It is fundamentally impossible to validate that an unmodified version of your client connects to your server.
... unless you do what is necessary to ensure it. This means client-side tamper-resistant hardware.
When your code runs on the client's computer, the computer owner can run a debugger and modify the client code at any point with arbitrary values. The "debugger" can be a full-blown virtual machine. If you want to avoid that, you can try to engage in an elaborate hide&seek game where you imagine extra detection systems, and attackers counter these with variants of their own tools. This is the problem of people trying to design anti-cheat software solutions (e.g. PunkBuster); this is also the problem of people who want to sell Video-on-Demand services while preventing the customers from saving the videos locally and then publishing them on various file sharing platforms.

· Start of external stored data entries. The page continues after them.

{"formula": "ZrTi2AgN", "sg": "P4/mmm", "case": "+1% uniaxial strain along [110]", "xc": "r2SCAN+D3(BJ)+SOC", "calculated band gap [eV]": 0.00}
{"formula": "Cl5Cs2ISn", "sg": "I4mm, No. 107", "xc": "DFT-r2SCAN", "hole conductivity effective mass (directional harmonic mean) [m_0]": 1.171}
{"formula": "Br4CsGeRb", "sg": "I4mm, No. 107", "xc": "DFT-PBEsol", "lowest zone-centre optic mode frequency (negative when imaginary) [1/cm]": 29.43}
{"formula": "AgNb8", "sg": "I4/mmm, No. 139", "xc": "DFT-PBEsol", "cell volume per atom [Å3/atom]": 17.5}
{"formula": "Ca2FeNPt", "sg": "P4/mmm, No. 123", "xc": "MACE-MPA-0 (machine-learned potential)", "Γ-point frequency of the computational cell's topmost phonon branch [1/cm]": 652.6}
{"formula": "Ni3Ta", "sg": "Pm-3m, No. 221", "xc": "DFT-PBEsol", "density of states N(E) averaged over approximately EF ± 0.2 eV [states/eV per atom]": 1.950, "Fermi-surface average of vF [10⁵ m/s]": 1.402}
{"formula": "AsIn5P4", "sg": "Imm2, No. 44", "xc": "GFN1-xTB (tight binding)", "remark": "without LO-TO splitting", "maximum zone-center phonon frequency (no LO-TO splitting) [1/cm]": 346}
{"formula": "LiHfIrSi", "sg": "F-43m", "xc": "PET-OMat-S (machine-learned potential)", "compression modulus [GPa]": 163}
{"formula": "HgO", "sg": "P3221, No. 154", "xc": "r2SCAN+D4", "calculated band gap [eV]": 1.62, "measured": "HgO (montroydite, Pnma): band gap 1.9 eV"}
{"formula": "CdCuGaS3", "sg": "Cm, No. 8", "case": "-1.5% biaxial strain in the (001) plane", "xc": "DFT-r2SCAN", "lowest zone-centre optic mode frequency (negative when imaginary) [1/cm]": 55.91}
{"formula": "Cu3Sn", "sg": "I4/mmm, No. 139", "xc": "vdW-DF-cx", "density of states N(E) averaged over approximately EF ± 0.2 eV [states/eV per atom]": 0.243, "Fermi-surface average of vF [10⁵ m/s]": 9.773}
{"formula": "InIrRhTi", "sg": "I-4m2, No. 119", "case": "-0.5% biaxial strain in the (001) plane", "xc": "SCAN", "density of states N(E) averaged over approximately EF ± 0.2 eV [states/eV per atom]": 0.278, "Fermi-surface average of vF [10⁵ m/s]": 6.808}
{"formula": "AuBiPt6", "sg": "Fm-3m, No. 225", "xc": "AM05", "calculated band gap [eV]": 0.00}
{"formula": "TaNi6In", "sg": "P4/mmm", "xc": "r2SCAN+rVV10", "density of states N(E) averaged over approximately EF ± 0.2 eV [states/eV per atom]": 0.191}
{"formula": "AlRuTi", "sg": "I4mm, No. 107", "case": "+4.5% shear strain between [110] and [001]", "xc": "DFT-HSE06", "net magnetic moment μ [μB/atom]": 0.33}
{"formula": "Sb4Y2Zn", "sg": "P-4m2, No. 115", "xc": "PET-OMAD-S (machine-learned potential)", "compression modulus [GPa]": 63}
{"formula": "In3Ti5", "sg": "Cmmm, No. 65", "xc": "DFT-r2SCAN", "a-axis lattice constant [Å]": 8.416, "lattice constant b [Å]": 8.516, "c [Å]": 4.148, "density ρ [g cm⁻³]": 6.522, "mean distance to the closest neighbouring atom [Å]": 2.912}
{"formula": "CoHgC4N4Se3S", "sg": "P1", "xc": "DFT-PBEsol", "cell volume per atom [Å3/atom]": 21.4}
{"formula": "Al2As4Ba2Mg", "sg": "C2/m, No. 12", "xc": "DFT-r2SCAN", "ΔHf [eV/atom]": -1.00}
{"formula": "IrO2", "sg": "P42/mnm", "case": "+2% uniaxial strain along [100], other dimensions held", "xc": "DFT-r2SCAN", "mean distance to the closest neighbouring atom [Å]": 1.975, "minimum first-shell coordination distance d_min of O [Å]": 1.975, "longest O bond length in the first coordination shell [Å]": 2.003}
{"formula": "Al3In3NP5", "sg": "P3m1, No. 156", "xc": "DFT-HSE06", "calculated band gap [eV]": 0.44}
{"formula": "Al4CO4", "sg": "Cmc21, No. 36", "case": "-2% uniaxial strain along [010]", "xc": "DFT-PBEsol", "remark": "without LO-TO splitting", "maximum zone-center phonon frequency (no LO-TO splitting) [1/cm]": 899}
{"formula": "B2BiFeO6", "sg": "R-3, No. 148", "case": "on the lattice of YFeB2O6", "xc": "DFT-HSE06", "remark": "without LO-TO splitting", "maximum zone-center phonon frequency (no LO-TO splitting) [1/cm]": 1299}
{"formula": "Cu2SbTe", "sg": "P-6m2, No. 187", "xc": "DFT-PBEsol", "compression modulus [GPa]": 93}
{"formula": "Cd4S6SeZn3", "sg": "R3m, No. 160", "xc": "SevenNet-l3i5 (machine-learned potential)", "GH [GPa]": 17.32, "Young's modulus E in the Hill approximation [GPa]": 47.17, "elastic stiffness constant C11 [GPa]": 81.06, "elastic stiffness constant C12 [GPa]": 42.76, "elastic stiffness constant C13 [GPa]": 40.44, "elastic stiffness constant C33 [GPa]": 105.5}
{"formula": "Al2GaIn2N5", "sg": "R3m, No. 160", "xc": "DFT-PBEsol", "compression modulus [GPa]": 166}
{"formula": "AsAu2Cs4P", "sg": "Amm2, No. 38", "xc": "DFT-r2SCAN", "lowest zone-centre optic mode frequency (negative when imaginary) [1/cm]": 30.49}
{"formula": "GaPdY2", "sg": "Amm2, No. 38", "xc": "DFT-HSE06", "remark": "without LO-TO splitting", "maximum zone-center phonon frequency (no LO-TO splitting) [1/cm]": 189}
{"formula": "CdLa2N2", "sg": "I4/mmm, No. 139", "xc": "DFT-PBEsol", "elastic stiffness constant C33 [GPa]": 131.6, "elastic stiffness constant C44 [GPa]": 67.17, "intraband plasma frequency ωp (isotropic average) [eV]": 3.637, "free-carrier plasma energy in the ab plane [eV]": 2.932, "Drude ħω_p (c-axis component) [eV]": 4.743, "directionally averaged resistivity–mean free path product [10⁻¹⁶ Ω m²]": 22.46}
{"formula": "CuNa5O4", "sg": "C2/m, No. 12", "xc": "DFT-r2SCAN", "average distance from the Na site to its 4 nearest neighbors [Å]": 2.299}
{"formula": "AuCl2Li", "sg": "I-42d, No. 122", "case": "on the lattice of LiAgCl2", "xc": "DFT-r2SCAN", "calculated band gap [eV]": 1.48}
{"formula": "MgCd4Te5", "sg": "I-4", "xc": "DFT-PBEsol", "remark": "without LO-TO splitting", "maximum zone-center phonon frequency (no LO-TO splitting) [1/cm]": 241}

According to PBEsol, a film, in (100) orientation, of PdCuGa intermetallic (thickness of about 8 Å, with substitution of the outermost Cu by Ag) has a work function φ of 4.48 eV.

At the PBEsol level, the (110) facet of orthorhombic TiVO<sub>4</sub> (titanium vanadium oxide) (Pmc2<sub>1</sub>) (film thickness 10.4 Å) shows a work function φ of 5.12 eV.

At the PBEsol level, the (110) surface of FePt5Zn4 (P4/mmm) (4.0 Å film) shows a work function φ of 5.00 eV.

At the LDA level, the (100) facet of tetragonal ScZr<sub>2</sub>Zn<sub>5</sub> intermetallic (I4/mmm) (film thickness 8.9 Å) shows a work function φ of 3.66 eV.

At the HSEsol level, a (110) film of Nb4Mo (about 10 Å thick ({310} on the underlying cubic axes), with W for the outermost Nb) shows a work function φ of 4.16 eV.

According to r2SCAN+SOC, the (001) facet of orthorhombic NbW<sub>6</sub>Mo<sub>5</sub> intermetallic (Immm) (film thickness 13.4 Å) has a work function φ of 4.68 eV.

At the HSE06 level, a (110) film of Ba2Pt3 (about 7 Å thick, with Ag for the outermost Pt) shows a work function φ of 2.77 eV.

According to PBEsol, the (010) facet of monoclinic NiAgCu<sub>2</sub>Al<sub>6</sub> intermetallic (Cm) (film thickness 6.2 Å) has a work function φ of 4.63 eV.

At the r2SCAN+SOC level, the (100) facet of tetragonal CaGa<sub>3</sub>Al intermetallic (I4mm) (film thickness 10.8 Å) shows a work function φ of 3.92 eV.

According to MS0, the (001) facet of tetragonal SrIr<sub>4</sub>In<sub>6</sub> intermetallic (I-42m) (film thickness 10.0 Å) has a work function φ of 4.17 eV.

According to LDA, a (110)-oriented rock salt scandium monoselenide surface (Fm-3m) (film thickness 21.0 Å) has a work function φ of 3.38 eV.

At the OFR2 level, the (110) surface of LaPtAuGa2 (P4/nmm) (6.6 Å film) shows a work function φ of 3.75 eV.

According to MGGAC, the (10-11) surface of Pd2Te3 (R-3c) (11.5 Å film) has a work function φ of 5.26 eV.

At the AM05 level, the (010) facet of orthorhombic Ba<sub>2</sub>AuCu intermetallic (Amm2) (film thickness 9.1 Å) shows a work function φ of 1.38 eV.

According to HSE06+D3(BJ), a two-dimensional structure of monoclinic NbWS<sub>3</sub>Se (Pm) (2 layers thick) (remark: doubtful) has a work function φ of 5.82 eV.

According to WC, the (001) facet of tetragonal HfTiGe (hafnium titanium germanide) (I4/mmm) (film thickness 14.7 Å) has a work function φ of 3.06 eV.

At the SCAN+rVV10 level, a film, in (0001) orientation, of Rh<sub>2</sub>In<sub>3</sub> intermetallic (thickness of about 11 Å, with substitution of the outermost In by Cd) shows a work function φ of 4.03 eV.

At the r2SCAN level, the (001) surface of Cr2Rh5 (C2/c) (6.7 Å film) (remark: doubtful) shows a work function φ of 4.35 eV.

According to optB88-vdW, the (100) surface of BaMgAl2Si (Imm2) (9.0 Å film) has a work function φ of 3.33 eV.

At the HSE06 level, Sb substituting for Sn (site 2 of 2) in a sheet of HfSn2PtSe8 (1 in 6) shows a work function φ of 5.62 eV.

According to r2SCAN+SOC, the (110) surface of RhPt2Al3 (P4/mmm) (10.3 Å film) has a work function φ of 4.95 eV.

According to r2SCAN+rVV10, the (110) facet of tetragonal CaScSe<sub>2</sub> (calcium scandium selenide) (P4/mmm) (film thickness 14.0 Å) has a work function φ of 2.50 eV.

At the HSE03 level, the (001) facet of monoclinic Ta<sub>10</sub>W intermetallic (C2/m) (film thickness 12.3 Å) shows a work function φ of 3.89 eV.

At the r2SCAN+SOC level, the (10-10) surface of MgRuAs (P-62m) (5.8 Å film) shows a work function φ of 4.17 eV.

At the PBEsol level, the (100) facet of tetragonal Ag<sub>2</sub>Al intermetallic (P4/nmm) (film thickness 10.0 Å) shows a work function φ of 4.29 eV.

According to r2SCAN, the (100) surface of FePd2Ni5 (I4/mmm) (5.5 Å film) has a work function φ of 4.80 eV.

According to PBEsol, the (110) facet of tetragonal LaCoPdSb<sub>2</sub> (lanthanum cobalt palladium antimonide) (P4/nmm) (film thickness 6.8 Å) has a work function φ of 4.05 eV.

According to WC, the (11-20) facet of trigonal Au<sub>3</sub>Ag<sub>2</sub>In<sub>4</sub> intermetallic (P3m1) (film thickness 6.7 Å) has a work function φ of 4.23 eV.

According to r2SCAN, the (10-10) facet of hexagonal CoNiGe (cobalt nickel germanide) (P-62m) (film thickness 5.7 Å) has a work function φ of 4.65 eV.

At the r2SCAN level, the point defect Se<sub>Te</sub> (6-fold site) in a sheet of gadolinium tritelluride (1 of 24 replaced) (remark: doubtful) shows a work function φ of 4.92 eV.

At the optB88-vdW level, the (110) facet of cubic LiCu<sub>2</sub>Si (lithium copper silicide) (Fm-3m) (film thickness 6.0 Å) shows a work function φ of 4.23 eV.

At the r2SCAN level, a film, in (001) orientation, of Pd<sub>2</sub>Ni intermetallic (thickness ≈ 12 Å, indexed as {110} in the underlying cubic cell, Cu substituted for the outermost Pd) shows a work function φ of 4.42 eV.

To sum things up, these protections don't work well, even when the data to protect is as trivial as extra lives in some game.
To avoid this, you have to make your code run on protected hardware, that will defend itself against deep inspection from its presumed owner. This is the model of gaming consoles, payment terminals and smart cards.
A TPM is an attempt at a compromise: a tamper-resistant module running within what is otherwise a normal PC; the assumption here is that a normal user will find it too hard to modify the hardware to, for instance, read and write all the RAM without going through the pieces that are under supervision of the TPM module (e.g. the CPU).
Without such hardware on the client side, what you are trying to do will not work. Unless altering the client code would be so worthless than nobody even tries. It all depends on the value of what is at stake here.